Cameron Tyler Carr’s 18-minute sci-fi drama Harlem Fragments is not a trip down memory lane. It is an adventure spanning years with the quest to salvage the remains of a life that once looked all but permanent.
Emotionally fraught, and splintered in structure, the film follows 10 year-old TJ’s (Kyle Keyes) attempts to understand what happened to his family in the aftermath of the Great Recession. The family home is lost, the parents (Clarissa Thibeaux and Roderick Lawrence) are breaking up, and his sister (Stella Coviello) is harsher than a lonely and confused boy can comfortably process. Keyes is sweet and believable enough that his reactions to his life falling apart so thoroughly evokes compassion; the credit for that should also go to Carr’s direction, of whose own experiences TJ is a stand-in.

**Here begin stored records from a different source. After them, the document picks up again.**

* trigonal Y<sub>2</sub>Ni<sub>12</sub>P<sub>7</sub> (space group P-3): r²SCAN spectral width of the hyperbolic regime 0.00 eV, interband ε<sub>2</sub> averaged over 800–2500 nm 37
* VRh6Pt (space group P4/mmm): r²SCAN spectral width of the hyperbolic regime 0.00 eV, interband ε<sub>2</sub> averaged over 800–2500 nm 88
* CuSb (space group P63/mmc): r²SCAN spectral width of the hyperbolic regime 0.00 eV, interband ε<sub>2</sub> averaged over 800–2500 nm 47
* Ba2Rh3Ge (space group R-3m): r²SCAN spectral width of the hyperbolic regime 0.00 eV, interband ε<sub>2</sub> averaged over 800–2500 nm 27
* orthorhombic Mg<sub>6</sub>Cu<sub>2</sub>Zn (space group Immm): r²SCAN spectral width of the hyperbolic regime 0.00 eV, interband ε<sub>2</sub> averaged over 800–2500 nm 77
* La6ON5 (space group C2/m): r²SCAN spectral width of the hyperbolic regime 0.00 eV, interband ε<sub>2</sub> averaged over 800–2500 nm 0.19
* monoclinic InGaBi (space group P2<sub>1</sub>/m): r2SCAN+rVV10 spectral width of the hyperbolic regime 0.00 eV, interband ε<sub>2</sub> averaged over 800–2500 nm 78
* monoclinic Y<sub>3</sub>Ag<sub>2</sub>Ga<sub>4</sub> (space group C2/m): r²SCAN spectral width of the hyperbolic regime 0.00 eV, interband ε<sub>2</sub> averaged over 800–2500 nm 30
* monoclinic Sc<sub>4</sub>Ni<sub>2</sub>Zn<sub>5</sub> (space group P2/m): r²SCAN spectral width of the hyperbolic regime 0.00 eV, interband ε<sub>2</sub> averaged over 800–2500 nm 45
* rhombohedral Mg<sub>2</sub>AgZn<sub>3</sub> (space group R-3m): r²SCAN spectral width of the hyperbolic regime 0.00 eV, interband ε<sub>2</sub> averaged over 800–2500 nm 51
* monoclinic Zn<sub>3</sub>Ga<sub>7</sub> (space group C2/m): r²SCAN spectral width of the hyperbolic regime 0.00 eV, interband ε<sub>2</sub> averaged over 800–2500 nm 60
* Zr2Ni7 (space group C2/m): r²SCAN spectral width of the hyperbolic regime 0.00 eV, interband ε<sub>2</sub> averaged over 800–2500 nm 53
* hexagonal NaPd<sub>6</sub>Si<sub>4</sub> (space group P-6m2): r²SCAN spectral width of the hyperbolic regime 0.00 eV, interband ε<sub>2</sub> averaged over 800–2500 nm 41
* La2Pd3PtAl4 (space group P-4m2): r²SCAN spectral width of the hyperbolic regime 0.00 eV, interband ε<sub>2</sub> averaged over 800–2500 nm 38
* Ta5Nb2W (space group Pbam): r²SCAN spectral width of the hyperbolic regime 0.00 eV, interband ε<sub>2</sub> averaged over 800–2500 nm 60
* tetragonal Sr<sub>2</sub>PtZn<sub>4</sub>Ga<sub>3</sub> (space group P-4m2): r²SCAN spectral width of the hyperbolic regime 0.00 eV, interband ε<sub>2</sub> averaged over 800–2500 nm 39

The film is labelled sci-fi, but it has the qualities of fantasy, in that it is propelled by the boy’s belief in magic, and what’s more, his outscaled belief in his own power to fix things. The film understands a boy’s need for those beliefs, and perhaps this is why when it heads into the big unknown of space and reckoning with the truth, it opts for animation. Shielded inside his trusty helmet, TJ begins to sift through the memories of his still ongoing childhood within the spaceship Hummingbird (a black woman with afro hair, voiced by Jaleeca Yancy, as the ship’s AI assistant is a rare, and thus, gratifying image). The sax heavy jazz score intensifies the melancholic sorrow of any moment it accompanies, and piece by piece of memory, TJ is struck by permanence of his new normal.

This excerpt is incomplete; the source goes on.